Source: Rivkin, Reuters

As is often the case, markets had succumbed to fear and overreacted. The ‘risk off’ sentiment was short lived and ASX indices rallied strongly until August, reaching the highs of the year. The ASX 200 peaked on August 1, trading at a high of 5,611 and it stayed within earshot of this high for much of the rest of August. By September 1, the index was dropping and the first two weeks of September saw further declines. By mid-September, the index had come very close to breaking through 5,200, a 400-point decline from the highs. At the time, anticipation of a September rate hike by the Federal Reserve may have been spooking markets although there was no clear reason for the strong sell-off.

US Presidential Election 

With the US presidential election scheduled for 9 November, markets remembered what happened with Brexit and were treading very carefully. Any polls that indicated an improvement in Trump’s numbers would cause a sell-off in equity markets. Conversely, indications that Clinton’s chances had improved would see markets rally again. This kind of price action suggested that markets believed a Clinton victory would produce a better outcome for the stock market and the uncertainly of Trump’s policies would potentially be destabilising. In the week immediately preceding the election, markets had arguably become complacent and were assuming that a Clinton victory was virtually assured based on virtually all of the recent polling results suggesting she was ahead. Even betting agencies had Trump at odds of between 5-1 and 10-1.

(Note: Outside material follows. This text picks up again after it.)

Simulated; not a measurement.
{"material": "amorphous C₅₅Si₃₃N₁₂ at 2.682 g/cm³", "nominal_atomic_percent": {"C": 55.0, "N": 12.0, "Si": 33.0}, "how_its_cells_were_made": "Learned potentials (NEPs) cooled 6 melts of about 100 atoms (starting temperature 3900 to 4200 K) at 8.5 to 36 K/ps, at the stated density. Of several coolings of each, the amorphous one of lowest energy was annealed by the learned potential PET-MAD. The amorphous ones were 6 from NEP89. VASP, in r²SCAN+rVV10 without spin, then relaxed each glass's atoms at 0 K. Springs hindered gas molecules from forming while it was hot. The density is an input. So fast a quench leaves far more dangling bonds than a real film has, and the composition may really crystallise or unmix.", "cell": "Number 6 of 6. One cell's values scatter about the glass's.", "atoms_in_the_cell": {"C": 55, "N": 12, "Si": 33}, "structure": {"method": "A learned potential's quench, last relaxed in r²SCAN+rVV10 by our DFT code.", "cubic_cell_side_angstrom": 10.282, "positions_angstrom": {"C": [[6.67, 8.23, 2.0], [4.36, 5.87, 8.31], [9.24, 10.21, 0.84], [9.45, 3.81, 2.87], [0.32, 2.62, 9.15], [6.09, 3.04, 7.41], [4.2, 7.03, 6.09], [2.79, 5.08, 6.59], [3.89, 8.12, 9.5], [10.14, 5.41, 0.04], [0.23, 3.54, 1.95], [4.91, 6.72, 7.28], [3.56, 4.83, 7.71], [5.86, 8.59, 5.03], [3.96, 9.39, 8.94], [2.57, 7.61, 9.31], [0.42, 0.71, 3.13], [7.62, 6.04, 4.16], [7.03, 6.05, 8.41], [8.63, 7.71, 9.55], [1.18, 3.39, 9.88], [3.66, 4.02, 1.37], [6.3, 9.17, 6.3], [0.49, 8.61, 8.51], [4.28, 1.6, 3.3], [8.51, 3.9, 9.26], [2.21, 1.4, 1.17], [10.22, 0.21, 5.93], [8.14, 6.33, 9.19], [2.74, 9.66, 8.22], [1.93, 6.62, 10.07], [6.43, 0.26, 6.39], [7.59, 1.99, 2.45], [5.9, 1.16, 5.37], [6.76, 8.35, 7.38], [9.17, 2.69, 9.35], [4.67, 7.23, 0.04], [1.88, 8.58, 8.52], [6.3, 7.05, 7.64], [2.01, 8.9, 1.7], [0.53, 6.6, 9.93], [5.31, 0.83, 0.81], [4.8, 5.99, 9.75], [8.94, 5.19, 9.64], [0.55, 1.65, 8.03], [8.18, 3.28, 2.86], [0.67, 4.33, 0.71], [4.88, 7.63, 4.92], [2.86, 6.38, 5.84], [8.76, 6.62, 4.67], [4.61, 6.98, 3.59], [9.88, 5.91, 5.21], [10.11, 7.67, 9.28], [3.34, 9.18, 1.82], [3.6, 1.96, 8.92]], "N": [[9.63, 7.74, 2.22], [0.69, 3.14, 5.37], [2.75, 10.18, 5.04], [3.05, 4.18, 4.14], [0.77, 8.27, 4.26], [8.47, 2.98, 5.67], [6.16, 3.51, 10.21], [1.94, 6.17, 2.68], [8.36, 9.65, 3.75], [6.25, 5.24, 2.05], [3.23, 2.26, 6.33], [5.76, 3.7, 4.32]], "Si": [[1.13, 10.08, 4.65], [2.36, 1.17, 7.77], [2.25, 5.31, 1.19], [6.4, 6.7, 2.97], [1.25, 2.2, 2.51], [6.55, 1.2, 7.99], [2.83, 2.73, 0.1], [3.93, 1.05, 5.05], [3.12, 5.91, 3.93], [6.8, 4.15, 8.69], [6.67, 9.33, 3.52], [2.31, 3.61, 5.59], [9.27, 8.21, 3.88], [6.63, 2.85, 5.65], [6.99, 4.48, 3.45], [4.23, 3.08, 7.66], [0.89, 0.08, 1.36], [1.05, 7.62, 2.52], [5.25, 4.7, 0.74], [8.02, 9.14, 8.44], [1.01, 7.04, 5.61], [8.48, 8.41, 1.06], [6.64, 1.99, 0.72], [8.34, 1.04, 9.79], [9.62, 4.11, 4.83], [6.1, 1.2, 3.45], [9.96, 1.98, 6.24], [4.77, 7.99, 1.77], [10.02, 10.1, 7.65], [3.81, 0.68, 1.78], [4.24, 3.39, 3.24], [8.92, 0.61, 2.63], [4.85, 0.62, 9.38]]}}, "density": {"method": "It's an input.", "g_per_cm3": 2.68}, "pressure": {"method": "The static pressure at that density, in r²SCAN+rVV10 by our DFT code.", "known_error": "It was within 1.5 GPa of VASP's in 19 films. It depends on the quench, and isn't a prediction of a deposited film's stress.", "gpa": 0.6}, "thermal_conductivity": {"method": "Calculated by the harmonic theory of Allen and Feldman, in r²SCAN+rVV10 without spin, by our plane-wave PAW DFT code. That relaxed the cell's atoms again at its volume, to 0.003 eV/Å, and found its force constants by perturbation theory, at 500 eV and the k-point (¼, ¼, ¼). They were interpolated to 4×4×4 wavevectors. The long-ranged forces of the Born charges are left out in this cell, where the filled and empty levels at that k-point, which may be a defect's, lie within 0.5 eV, and the levels there are smeared by 0.05 eV. A mode's diffusivity sums its couplings to the others by the heat flux, and we gave that sum's delta function a Gaussian's standard deviation of 2 meV, which is four spacings of the lower half of the modes. The modes have Bose–Einstein statistics, and the structure is frozen at every temperature. Anharmonicity, the long free paths of sound waves, any electrons' heat and a film's interfaces are left out.", "known_error": "It failed its check, and can read far too low. For 17 films of silicon nitride, silicon and carbon at room temperature, it gave a median 0.7 of the measured value, and 0.4 to 1.0 for eight in ten. It told them apart no better than one constant does. Hydrogenated silicon came out at a third of the measured value, and a bulk diamond-like carbon at under a tenth. Three carbon films read 0.8 to 1.5 at room temperature, and 0.4 to 0.9 at 100 K.", "cautions": ["Some of these results are doubtful; see the notes after them."], "at_300_k_w_per_m_k": 1.21, "along_x_y_and_z_at_300_k_w_per_m_k": [1.29, 1.4, 0.946], "by_temperature_w_per_m_k": {"100 K": 0.476, "150 K": 0.757, "200 K": 0.963, "250 K": 1.11, "300 K": 1.21, "400 K": 1.34, "500 K": 1.42, "600 K": 1.46}, "notes_on_the_results": {"cautions": ["In this cell, halving or doubling the Gaussian changes the value at 100 K by 18%."]}}, "run_times": ["r²SCAN+rVV10 relaxation, perturbation theory and Allen–Feldman sums in our DFT code (100 atoms): 479 s on 16 vCPUs (AMD EPYC)."]}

The common saying that begins with ‘Fool me once… ’ is somewhat apt here. Trading for the day had started slightly positive for the ASX 200, up around 0.5%, and was holding at that level but as it became clear that Trump was going to win the election, the index went into meltdown. At one-point it was down 3% although it started to bounce towards the end of the day. At 4:10pm Australian Eastern Standard Time, the ASX 200 closed down 1.9% for the day. European markets were also showing heavy losses and it was widely assumed that US market would fall throughout the session that was due to open in a couple of hours. To their surprise, most in the investment profession woke up the following day to discover that the US stock markets had actually rallied and finished positive for the session. This was a major deviation from what was expected and appeared to be a classic case of a well-known investing adage ‘Buy the rumour, sell the fact’ (operating in reverse).

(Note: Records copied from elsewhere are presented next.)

"r²SCAN+rVV10 relaxation of a molecule in the DFT code, with the learned potential PET-MAD choosing the steps, 4 runs (2 to 13 atoms): 15 to 46 s each on 8 vCPUs (AMD EPYC).", "r²SCAN+rVV10 single point of a molecule in the DFT code, with a search for lower electronic states, 4 runs (2 to 13 atoms): 16 to 79 s each on 8 vCPUs (AMD EPYC).", "r²SCAN+rVV10 relaxation, with the learned potential PET-MAD choosing the steps, 19 runs (117 to 137 atoms): 17 to 163 s each on 16 vCPUs (AMD EPYC, Intel Xeon).", "anneals by molecular dynamics, and relaxations with a learned potential, and not DFT, 6 runs (130 to 137 atoms): 145 to 182 s each on one shared H100.", "r²SCAN+rVV10 single point, with a search for lower electronic states, 15 runs (117 to 137 atoms): 42 to 226 s each on 16 vCPUs (AMD EPYC, Intel Xeon).", "r²SCAN+rVV10 search for a saddle in the DFT code, with the learned potential PET-MAD choosing the steps, 8 runs (130 to 137 atoms): 96 to 722 s each on 16 vCPUs (AMD EPYC, Intel Xeon).", "rev-vdW-DF2 single point, with a search for lower electronic states, 2 runs (125 to 132 atoms): 39 to 188 s each on 16 vCPUs (AMD EPYC, Intel Xeon).", "optB88-vdW single point, with a search for lower electronic states, 2 runs (125 to 132 atoms): 53 to 126 s each on 16 vCPUs (Intel Xeon).", "HSE06-D3(BJ) single point, with a search for lower electronic states, 2 runs (125 to 132 atoms): 15 to 16 s each on one H100.", "rev-vdW-DF2 single point of a molecule in the DFT code, with a search for lower electronic states, 4 runs (2 to 13 atoms): 15 to 210 s each on 8 vCPUs (AMD EPYC, Intel Xeon).", "optB88-vdW single point of a molecule in the DFT code, with a search for lower electronic states, 4 runs (2 to 13 atoms): 11 to 210 s each on 8 vCPUs (AMD EPYC, Intel Xeon).", "HSE06-D3(BJ) single point of a molecule in the DFT code, with a search for lower electronic states, 2 runs (2 to 5 atoms): 14 to 23 s each on 8 vCPUs (AMD EPYC).", "HSE06-D3(BJ) single point of a molecule in the DFT code, with a search for lower electronic states, 2 runs (13 atoms): 12 to 15 s each on one H100.", "rev-vdW-DF2 single points on 6 structures in the DFT code, with a search for lower electronic states (137 atoms): 233 s on 16 vCPUs (AMD EPYC).", "optB88-vdW single points on 6 structures in the DFT code, with a search for lower electronic states (137 atoms): 232 s on 16 vCPUs (AMD EPYC).", "HSE06-D3(BJ) single points on 6 structures in the DFT code, with a search for lower electronic states (137 atoms): 81 s on one H100.", "r²SCAN+rVV10 force constants by finite differences in the DFT code, 4 runs (132 to 137 atoms): 88 to 2,165 s each on 16 vCPUs (AMD EPYC, Intel Xeon).", "r²SCAN+rVV10 force constants by finite differences in the DFT code (5 atoms): 143 s on 8 vCPUs (AMD EPYC).", "rev-vdW-DF2 single points on 7 structures in the DFT code, with a search for lower electronic states (130 atoms): 759 s on 16 vCPUs (Intel Xeon).", "optB88-vdW single points on 7 structures in the DFT code, with a search for lower electronic states (130 atoms): 505 s on 16 vCPUs (Intel Xeon).", "HSE06-D3(BJ) single points on 7 structures in the DFT code, with a search for lower electronic states (130 atoms): 122 s on one H100."]}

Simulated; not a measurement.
{"formula": "Pb5Zr3Ti2O15", "space_group": "Cmm2", "property": "elastic stiffness", "method": {"name": "r²SCAN, from the stresses under small strains with the atoms relaxed, at 0 K", "program": "dft", "known_error": "In our tests of r²SCAN on semiconductors and insulators without moments, the bulk modulus was typically 6% from the measured one (167 crystals), and the shear modulus 4%, mostly too high (57)."}, "notes": ["The values leave out spin–orbit coupling.", "The remaining notes are on the crystal's structure and ground state.", "The gap in r²SCAN is typically 20 to 30% too narrow, by our tests."], "caution": "Some of these results are doubtful; see the notes after them.", "structure": {"cell": {"a": 5.692, "b": 28.485, "c": 4.302}, "sites": [["Pb", "2a", 0, 0, 0], ["Pb", "4e", 0, 0.2032, 0.013], ["Pb", "4e", 0, 0.3966, 0.0047], ["Zr", "2b", 0, 0.5, 0.5669], ["Zr", "4e", 0, 0.1037, 0.5698], ["Ti", "4e", 0, 0.2977, 0.5634], ["O", "2b", 0, 0.5, 0.1097], ["O", "4c", 0.25, 0.25, 0.6584], ["O", "4e", 0, 0.1043, 0.1116], ["O", "4e", 0, 0.2967, 0.157], ["O", "8f", 0.2369, 0.3457, 0.6531], ["O", "8f", 0.2477, 0.0516, 0.6506]], "relaxed_in": "r²SCAN", "starting_structure": "a calculated one from the Materials Project"}, "values": {"bulk_modulus_GPa": null, "shear_modulus_GPa": null, "young_modulus_GPa": null, "poisson_ratio": null, "elastically_stable": null, "elastic_constants_GPa": null, "density_g_per_cm3": 7.83}, "ground_state": {"method": "r²SCAN", "program": "dft", "energy_above_hull_meV_per_atom": 31, "magnetic_order": "none"}, "notes_on_the_results": {"notes": ["A strain of about 1% moves atoms by up to 0.31 Å, too far for the stresses to be taken as linear in it, so there are no reliable elastic constants. The crystal is very soft along that motion, or unstable. Atoms of the site Pb1, counting that element's sites in the structure's order, move furthest, one of them roughly along a, under the strain ε₁ = +1%, ε₅ = +1.5% (x along a and y in the plane of a and b).", "A linear fit to the stresses all the same gives, in GPa, C₁₁ = 232, C₁₂ = 74.9, C₁₃ = 89.3, C₂₂ = 249, C₂₃ = 86.3, C₃₃ = 112, C₄₄ = 41.5, C₅₅ = 21.0, C₆₆ = 66.2 (atoms relaxed under strains of about 1%, x along a and y in the plane of a and b). Hill's mean of those gives a bulk modulus of 114 GPa and a shear modulus of 42.7 GPa. These numbers may be far off, and don't count as results.", "The remaining notes are on the crystal's structure and ground state.", "The crystal's relaxation began in space group Cm with 25 atoms in the primitive cell, and ended within 0.03 Å of the higher symmetry of space group Cmm2."]}, "run_times": {"this_property": ["r²SCAN relaxation in a fixed cell for the elastic constants, 8 runs (25 atoms, 50 k-points): from 41 s (8 steps) to 96 s (11 steps) on 16 vCPUs (AMD EPYC), summing to 9.3 min."]}}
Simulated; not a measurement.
{"formula": "Sn2PTe", "space_group": "R-3m", "property": "relaxed structure and formation energy", "method": {"name": "r²SCAN+rVV10", "program": "dft"}, "notes": ["A learned potential took the relaxation's first steps, and DFT finished it. No distortion of lower symmetry was looked for, except any that an order of spins or orbitals brings, so the crystal may be unstable against one.", "The values with spin–orbit coupling rest on a further run, with no atom moved. All the others leave it out.", "The hull is built from a list of measured and predicted phases of these elements, in the same method. Most of those were relaxed by a learned potential and then loosely by DFT, which in a few left the potential's cell as it was.", "The states at the Fermi level are averaged over about 0.1 eV.", "Our list of phases has no other structure of this formula, so none was compared."], "structure": {"cell": {"a": 4.129, "c": 20.992}, "sites": [["Sn", "6c", 0, 0, 0.262], ["P", "3a", 0, 0, 0], ["Te", "3b", 0, 0, 0.5]], "relaxed_in": "r²SCAN+rVV10", "before_relaxation": {"source": "a calculated one from the Open Quantum Materials Database", "space_group": "R-3m", "cell": {"a": 4.179, "c": 21.259}, "sites": [["Sn", "6c", 0, 0, 0.2623], ["P", "3a", 0, 0, 0], ["Te", "3b", 0, 0, 0.5]]}}, "values": {"formation_energy_eV_per_atom": -0.11, "energy_above_hull_meV_per_atom": 64, "cohesive_energy_eV_per_atom": 3.36, "band_gap_eV": 0.0, "states_at_fermi_level_per_eV_per_atom": 0.5, "unenhanced_sommerfeld_coefficient_mJ_per_K2_per_mol_of_atoms": 1.18, "density_g_per_cm3": 6.37, "volume_Å3_per_atom": 25.83, "magnetic_order": "none", "formation_energy_with_spin_orbit_eV_per_atom": -0.101, "band_gap_with_spin_orbit_eV": 0.0, "states_at_fermi_level_with_spin_orbit_per_eV_per_atom": 0.51, "dimensions_of_bonding": 3, "is_polar": false, "nearest_neighbours_Å": {"Sn–P": 2.82, "Sn–Te": 3.11}, "neighbours": {"Sn": "3 P at 2.82 Å and 3 Te at 3.11 Å [SnP₃Te₃ octahedron, angles 83 to 94°]", "P": "6 Sn at 2.82 Å", "Te": "6 Sn at 3.11 Å"}, "shortest_distances_of_other_pairs_Å": {"Sn–Sn": 3.83}, "lowest_mixture_of_other_formulas": [{"formula": "SnP", "space_group": "P-3", "share_of_atoms": 0.5, "formation_energy_eV_per_atom": -0.064, "structure_is_from": "our own calculations"}, {"formula": "SnTe", "space_group": "Fm-3m", "share_of_atoms": 0.5, "formation_energy_eV_per_atom": -0.283, "structure_is_from": "the Materials Project"}], "energy_above_that_mixture_meV_per_atom": 64}, "notes_on_the_results": {"notes": ["Through its 3 P and 3 Te, Sn shares edges with 12 Sn, and corners with 6 Sn (Sn–P/Te–Sn 180°).", "The formation energy is relative to grey Sn, black P (measured enthalpies usually start from red P or else from white P, which lies higher) and trigonal Te.", "No lower state came from starting with parallel or opposed spins."], "on_the_method": {"known_error": "On compounds with a large volume per atom in our tests, it missed measured formation enthalpies by 0.06 eV per atom and volumes by 1.7% on average. Its competing phases and elements may have used any of our builds. Put on one zero, their energies agreed within 0.13 meV per atom in nine of ten, but about one magnetic run in fifty ended in another state."}}, "run_times": {"relaxation_and_ground_state": ["The learned potential PET-MAD, first guess at the structure, which DFT may not use (4 atoms): 10 s on 4 vCPUs (AMD EPYC).", "r²SCAN+rVV10 single point, 5 runs: from 6 s (4 atoms, 392 k-points, light settings) to 9 s (4 atoms, 392 k-points, spin-polarised, light settings) on 4 vCPUs, summing to 38 s.", "r²SCAN+rVV10 single point, 2 runs (8 atoms, 196 k-points, spin-polarised, light settings): 7 s each on 16 vCPUs (AMD EPYC).", "r²SCAN+rVV10 relaxation (4 atoms, 392 k-points, 5 steps): 11 s on 4 vCPUs (AMD EPYC).", "r²SCAN+rVV10 relaxation (4 atoms, 2,048 k-points, 5 steps): 10 s on 16 vCPUs (Intel Xeon).", "r²SCAN+rVV10 single point with band energies (4 atoms, 500 k-points, bands at 213 k-points): 11 s on 4 vCPUs (AMD EPYC).", "r²SCAN+rVV10 single point with density of states (4 atoms, 1,372 k-points): 15 s on 4 vCPUs (AMD EPYC).", "r²SCAN+rVV10+SOC single point with density of states (4 atoms, 1,372 k-points): 11 s on 16 vCPUs (AMD EPYC).", "Together these used 15 vCPU-minutes."]}}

Since that day, equity markets have continued to rally although the ASX is not achieving the same level of performance as US equity markets at present. Typically, the ASX will remain highly correlated to the Dow and S&P500 but there is a gap in the relative performance at the moment. US equity market are currently making new all-time highs having rallied around 6% since the election result. The ASX 200, on the other hand, is still below its year to date highs and even further below its 2015 highs. Nevertheless, the recovery since the US election has been impressive, also rising around 6% from election day lows. 

Summary

With December still to come, there is potential for more stock market volatility. The Federal Reserve still has one last chance to hike US interest rates in the middle of December and markets will surely react to that one way or another. In Australia, higher inflation numbers have potentially put a dampener on the prospect of further interest rate cuts and therefore 1.5% may prove to be the low.